*Work task*.
Use the blog post on touch to answer these questions briefly.
1. Which numbered Happiness Pathway is touch?
2. How many people a day should someone without a partner try to hug?
3. What kind of call can touch serve as, with one hand to another?

Thursday, March 29, 2018

Want better sex? Touch is the start: we are all mammals.

Day Three: Super-Power Liberation & Happiness Pathway #3:
Touch



We’ve already started touch. You held hands while saying awarenesses aloud. You did notice a difference, right?
Awareness is wonderful, “Now I am aware….” Fill it in, now, this now, it’s always a new now, right?
And notice: where did you pick to be present?
And now, find your partner, or a friend, and hold hands (or imagine) hold hands, and share “Now I am aware…”
What is the difference?
This is life: awareness.
Learning as noticing difference.
Alert life: we get to make a choice.

And one choice that is often ignored, and then thrown into the sex pot to make up for the neglect of the rest of our life:
Touch.
We need touch.
We starve without touch. 
We are mammals.
If you don’t have a partner, try to hug two or three people a day.
If you can’t hug two or three people a day, hug a tree or two. Shake hands.
Hug yourself. Go into a room, and feel a vibration of connectedness and imagine hugging everyone, from a feeling of abundance. Humans deserve touch. Imagine hugging from giving yourself and another person what the real mammal in you and the real mammal in them deserves.

And saving the world?
There are homeless. There is climate collapse. There is racism and sexism. There is gun violence.
This can’t be ignored. And still, as we help to heal these “problems” we are mammals. We are in a present. There are other mammal/ people around us.
And all around us are people who could thrive with hugs and being present. Are you starting to feel and realize that life is a big story, a big challenge?

And with every kindness that calls for a partner, there is always a way to start on our own. We can use touch as a “wake up” call with one hand to another.
Right now.
You don’t have to wait to be present.

*Supplied material*.
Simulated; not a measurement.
{"step": "N2O* → N2* + O*", "face": "Mo(110)", "about": "Part of a network of reactions for the thermal atomic layer deposition of Mo on itself. The slab was cut from the crystal at rev-vdW-DF2's lattice (a = 3.149 Å), and is 6.7 Å thick, with its lowest 50% of atoms held. In rev-vdW-DF2's tests of this slab with Cl, CO and an adatom, a finer k-mesh than the energies' moved an energy of adsorption by up to 0.03 eV (1.5%), a wider cell (where the site was the same) by 0.02 eV (0.8%), and more held layers by 0.02 eV (0.9%), where the percentages are of those energies' mean size. ", "method": "Plane-wave PAW DFT in our DFT code. rev-vdW-DF2 made the structures and vibrations, from starts that learned potentials proposed, and r²SCAN+rVV10, optB88-vdW and RPBE are single points on those structures. optB88-vdW is close kin to rev-vdW-DF2, so their agreement shows little, and RPBE has no dispersion, so it binds large fragments too weakly. A star marks what is adsorbed. Each fragment is alone in its cell on a clean face, where a film that grows is crowded and rough. Energies are electronic, with no zero-point energy unless they say so. The slab is Mo64, with its lowest 32 atoms held, in a cell of 1.12 nm² by 22.5 Å, with a dipole correction. Its k-mesh is 2×2 shifted for structures and 3×3 for energies, which are extrapolated from a Gaussian smearing of 0.2 eV. Each energy had a search for lower electronic states. rev-vdW-DF2's also tested for a magnet, and the other methods have spin only where it found one. Reactants and products are each at their lowest found, and apart, from runs that aren't among those timed here. For a metal complex that any cycle doses, a whole silane, H2, O2, O3 and N2O, that is only among the forms in which it lands from the gas. Free molecules and solids were relaxed in rev-vdW-DF2 too, in cells and meshes of their own, and each method has one cutoff for them and the slab. Atoms count as bonded within 1.22 times the sum of their covalent radii plus 0.1 Å, and hollows of different stacking aren't told apart.", "search": "The learned potential PET-MAD began 18 scans and 40 guesses with the bonds half made, and refined the lowest. DFT tried 1 of the lowest paths, and a lower one may exist. Moves between sites and conformers are taken to be faster than the step. One calculator jumped between all these structures, which is the likely cause of any warning on its trajectory's energy.", "known_errors": ["Against 15 barriers of small molecules on Ru, Rh, Ir and NiAl, derived from measurements (three are those of functionals that match molecular beams, one of them RPBE), the mean absolute error was 0.41 eV (46% of the mean size) in rev-vdW-DF2, 0.50 (55%) in r²SCAN+rVV10, 0.35 (39%) in optB88-vdW and 0.16 (18%) in RPBE. On average rev-vdW-DF2 put the 7 from the gas 0.56 eV (77%) too low, the 5 splittings on the surface 0.29 eV (31%) too low and the 3 recombinations 0.28 eV (22%) too high. In rev-vdW-DF2, 29 differences between them of over 0.2 eV (0.87 on average) were 58% off, and 86% had the right sign. So rev-vdW-DF2 missed our pass mark (0.2 eV and 25%, with differences under 50% off and 85% right in sign). RPBE met it. Trends between faces are barely tested. No measured case had a halogen, a precursor or a large ligand, or was on Mo or a silicide.", "A random 162 steps were searched again on PET-MAD alone, about three times as hard and from another seed. In rev-vdW-DF2 its top was over 0.1 eV lower (about 14% of a typical barrier) in 24, and that much higher in 11. Only 10 of the lower ones were converged saddles that lead to the products, and those were at most 0.5 eV lower.", "As a test of the program alone, VASP made r²SCAN+rVV10 single points on the same structures for 83 steps of smaller fragments without spin. Its barriers differed from our DFT code's by a mean 0.003 eV (0.5% of their mean size), and by at most 0.01."], "outcome": "On the lowest proposed path DFT found no saddle, and its start relaxed straight to the products. The top is no stationary point: DFT relaxed it with its reacting coordinates held where PET-MAD's path was highest.", "top_above_the_free_molecule_eV": {"rev-vdW-DF2": -2.99, "r²SCAN+rVV10": -3.25, "optB88-vdW": -3.01, "RPBE": -1.9, "range": "1.35 eV, 48% of their mean size (0.26 eV without RPBE)", "signs": "agree"}, "rates": {"about": "By transition-state theory, at kT/h over the highest in free energy of the top and the two sides, with no tunnelling, diffusion or count of equivalent paths. Where two fragments meet, a constant is per site, and is to be multiplied by both coverages. The adsorbate's atoms vibrate harmonically on a rigid slab, with imaginary modes and those under 50 cm⁻¹ raised to that, which understates the entropy of what is loosely bound.", "°C": [200, 300, 400], "backward": {"rev-vdW-DF2_zero_point_change_to_the_top_eV": 0.02, "rev-vdW-DF2_prefactor_over_the_top_at_300_°C_per_s": "3.2e+12", "log10_rate_constant_per_s": {"rev-vdW-DF2": [-21.2, -15.3, -11.2], "r²SCAN+rVV10": [-23.4, -17.2, -12.8], "optB88-vdW": [-21.2, -15.4, -11.2], "RPBE": [-20.1, -14.4, -10.4], "range": [3.3, 2.8, 2.4], "range_without_RPBE": [2.2, 1.9, 1.6]}}}, "in_rev-vdW-DF2": {"apart": {"N2*": "N to 3 Mo (×2)", "O*": "O to 3 Mo"}, "along_the_path": {"top": {"eV_against_the_top_on_the_structures_mesh": 0.0, "parting_N2–O3_Å": 1.45, "bonded": "N to 3 Mo; N to 1 Mo; O to 2 Mo"}, "after": {"eV_against_the_top_on_the_structures_mesh": -2.25, "parting_N2–O3_Å": 3.28, "bonded": "N to 3 Mo; N to 1 Mo; O to 3 Mo"}}, "at_the_top": {"bonds_to_the_slab_Å": {"N1–Mo(s)": [2.02, 2.1, 2.2], "N2–Mo(s)": [2.24], "O3–Mo(s)": [2.06, 2.28]}, "own_bonds_Å": {"N1–N2": 1.33, "N2–O3": 1.45}, "bader_charge_e": -1.64, "bader_charges_e": {"N1": -0.82, "N2": -0.08, "O3": -0.73}, "work_function_eV": {"clean": 4.84, "with_it": 5.09}, "d_band_centre_of_the_bonded_atoms_when_clean_eV": -0.21, "largest_move_of_a_slab_atom_Å": 0.18, "wavenumbers_cm-1": "184 243 316 353 416 443 642 716 1061", "structure_Å": "N1 0.00 0.00 1.30; N2 1.13 -0.21 1.97; O3 1.36 -1.62 1.72; Mo(s) 1.59 0.88 0.07; Mo(s) -0.24 -1.71 0.10; Mo(s) -1.25 0.99 0.07; Mo(s) 2.60 -1.78 0.09"}}, "notes": ["N2O* has no energy, as it relaxed to N2* + O*."], "doubts": ["Some of these results are doubtful; see the notes after them."], "notes_on_the_results": {"doubts": ["On PET-MAD the molecule broke as it landed in 25 of 112 tries, so it probably also has a faster way to split than this one."]}, "run_times": ["a search for a fragment's poses with the learned potential PET-MAD (67 atoms): 565 s on 16 vCPUs (AMD EPYC).", "a search for a step's saddles with the learned potential PET-MAD (67 atoms): 961 s on 16 vCPUs (AMD EPYC).", "rev-vdW-DF2 search for a saddle and its ends in our DFT code, with the learned potential PET-MAD choosing the steps (67 atoms): 494 s on 16 vCPUs (AMD EPYC).", "rev-vdW-DF2 relaxation of a slab in our DFT code (64 atoms): 29 s on 16 vCPUs (AMD EPYC).", "rev-vdW-DF2 single point on a slab in our DFT code, with a search for lower electronic states, 3 runs (64 to 67 atoms): 19 to 269 s each on 16 vCPUs (AMD EPYC).", "r²SCAN+rVV10 single point on a slab in our DFT code, with a search for lower electronic states, 2 runs (64 to 67 atoms): 123 to 151 s each on 16 vCPUs (AMD EPYC).", "optB88-vdW single point on a slab in our DFT code, with a search for lower electronic states, 2 runs (64 to 67 atoms): 37 to 51 s each on 16 vCPUs (AMD EPYC).", "RPBE single point on a slab in our DFT code, with a search for lower electronic states, 2 runs (64 to 67 atoms): 32 to 41 s each on 16 vCPUs (AMD EPYC).", "rev-vdW-DF2 force constants of an adsorbate by finite differences in our DFT code (67 atoms): 272 s on 16 vCPUs (AMD EPYC)."]}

*Exercise output*.
1. #3
2. Two or three
3. A "wake up" call